One of the things that I have learned throughout my life is that I am a people pleaser. I have also learned how to manage that, and to those I consider close friends I am honest. The problem I have is this tends to get me into trouble. I have a friend who is so afraid to hurt my feelings they tell me lies. The funny thing is that I always catch them in these lies. Tonight I found out that they told another lie, and the funny thing is that I believe that they are telling their friends to help keep this secret. The thing about lies is that they always catch up to you. I know this from experience.
I like to think that I am an easy going guy. I go with the flow and take things in stride. The only thing I ask from the people in my life is honesty and a little openness when needed. For the most part I have that with those I am closest too, but sometimes that one person needs to tell that lie. I remember when I was little my Mom telling me that it wasn't what I did that was such a big deal, but the fact that I lied about it (I have heard that from someone else too...) I think that sometimes I get so caught up in things that I think in that insane moment that it's easier to lie, and not deal with the situation. I like to think that I have enough common sense today to catch myself in those rare moments and think before something untrue leaves my mouth.
Now, back to this person.

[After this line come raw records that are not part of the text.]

Simulation summary

crystal	symmetry	case	theory	remark	calculated direct band gap [eV]	expt.
rhombohedral Li8HfO6	R-3, #148	-	HSE06@PBE	-	7.442	-
GaAlBN3	P3m1	-	GW (G0W0@PBE)	-	4.798	-
rhombohedral LiYS2	R-3m, #166	-	HSE06@PBE	-	4.094	-
orthorhombic ordered Sn0.5Si0.5O2	Cmmm, #65	biaxially strained by +1.5% in the (001) plane, cell otherwise fixed	GW (G0W0@PBE)	-	3.685	-
monoclinic Sc2In3B3N8	Pm, #6	-	DFT-r2SCAN	-	1.231	-
trigonal MgSiN2	P3m1, #156	+1% (0001) biaxial strain	DFT-PBE	-	1.407	MgSiN2 (Pna21): smallest direct gap = 6.35 eV (film, optical transmittance)
Al2AsSb	R3m	-	HSE06@PBE	-	0.957	-
B3PAsSb	P3m1	-	GLLB-SC	-	1.797	-
monoclinic CdSnO2	P21/m, #11	-	DFT (LDA)	-	1.075	-
Al5P2As3	R3m	-	DFT-PBEsol	-	2.080	-
In2SeS	Pm	-3% uniaxial strain along [100]	HSE06@PBE	-	1.352	-
hexagonal BeZnS2	P-6m2, #187	-	DFT-PBE	-	2.143	-
GeBi2Te4	-	2D slab, biaxial strain ε∥ = +1%	DFT-PBE	-	1.088	-
wurtzite CdTe	P63mc, #186	starting prototype: wurtzite	DFT-PBE	-	0.615	CdTe (P63mc): band gap = 1.47 eV (film, UV-Vis absorption)
Ga3P2As	Imm2	+2.4% uniaxial strain along [001]	DFT-PBEsol	-	0.761	-
hexagonal ZnSe	P63mc, #186	in the ZnS lattice	rev-vdW-DF2	-	1.996	unstrained ZnSe (wurtzite, P63mc): band gap = 2.8 eV (0 K, direct)
BN	-	2D slab	revPBE+D3(BJ)	-	4.687	-
trigonal Sn3BrI5	P3m1, #156	-	rVV10	-	1.508	-
Pb4TeSe3	Pm-3m	-	DFT-PBEsol	doubtful: the gap is so narrow that the bands may be crossed or inverted	0.019	-
orthorhombic HfZr2TiO8	Pmm2, #25	-	DFT-PBE	-	2.295	-
trigonal YAl5N6	P3m1, #156	biaxially strained by +4.5% in the (11-20) plane, cell otherwise fixed	DFT-PBE	-	2.425	-
Rb2PbSnIBr5	Pmmm	on the lattice of Cs2PbSnIBr5	vdW-DF-C09	-	0.716	-
marcasite-type RuAs2	Pnnm	-	DFT-HSE06	-	1.417	-
tetragonal CaCdHg6S8	P-42m, #111	under 8 GPa pressure	DFT-PBEsol	-	0.490	-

I think that what bugs me more then anything was their statement that once someone lies or cheats or so on the trust is broken. I like to think that I treat people the way I would like to be treated, so I assume that if someone makes a statement like that they will live that in their life.
The funny thing is that these are all very petty lies and I shouldn't really care, but it's something that I don't do, so I guess I expect that from those in my life.
I guess it's true the lie is always worse then the action. I get to live that and see what they were talking about. Lesson learned.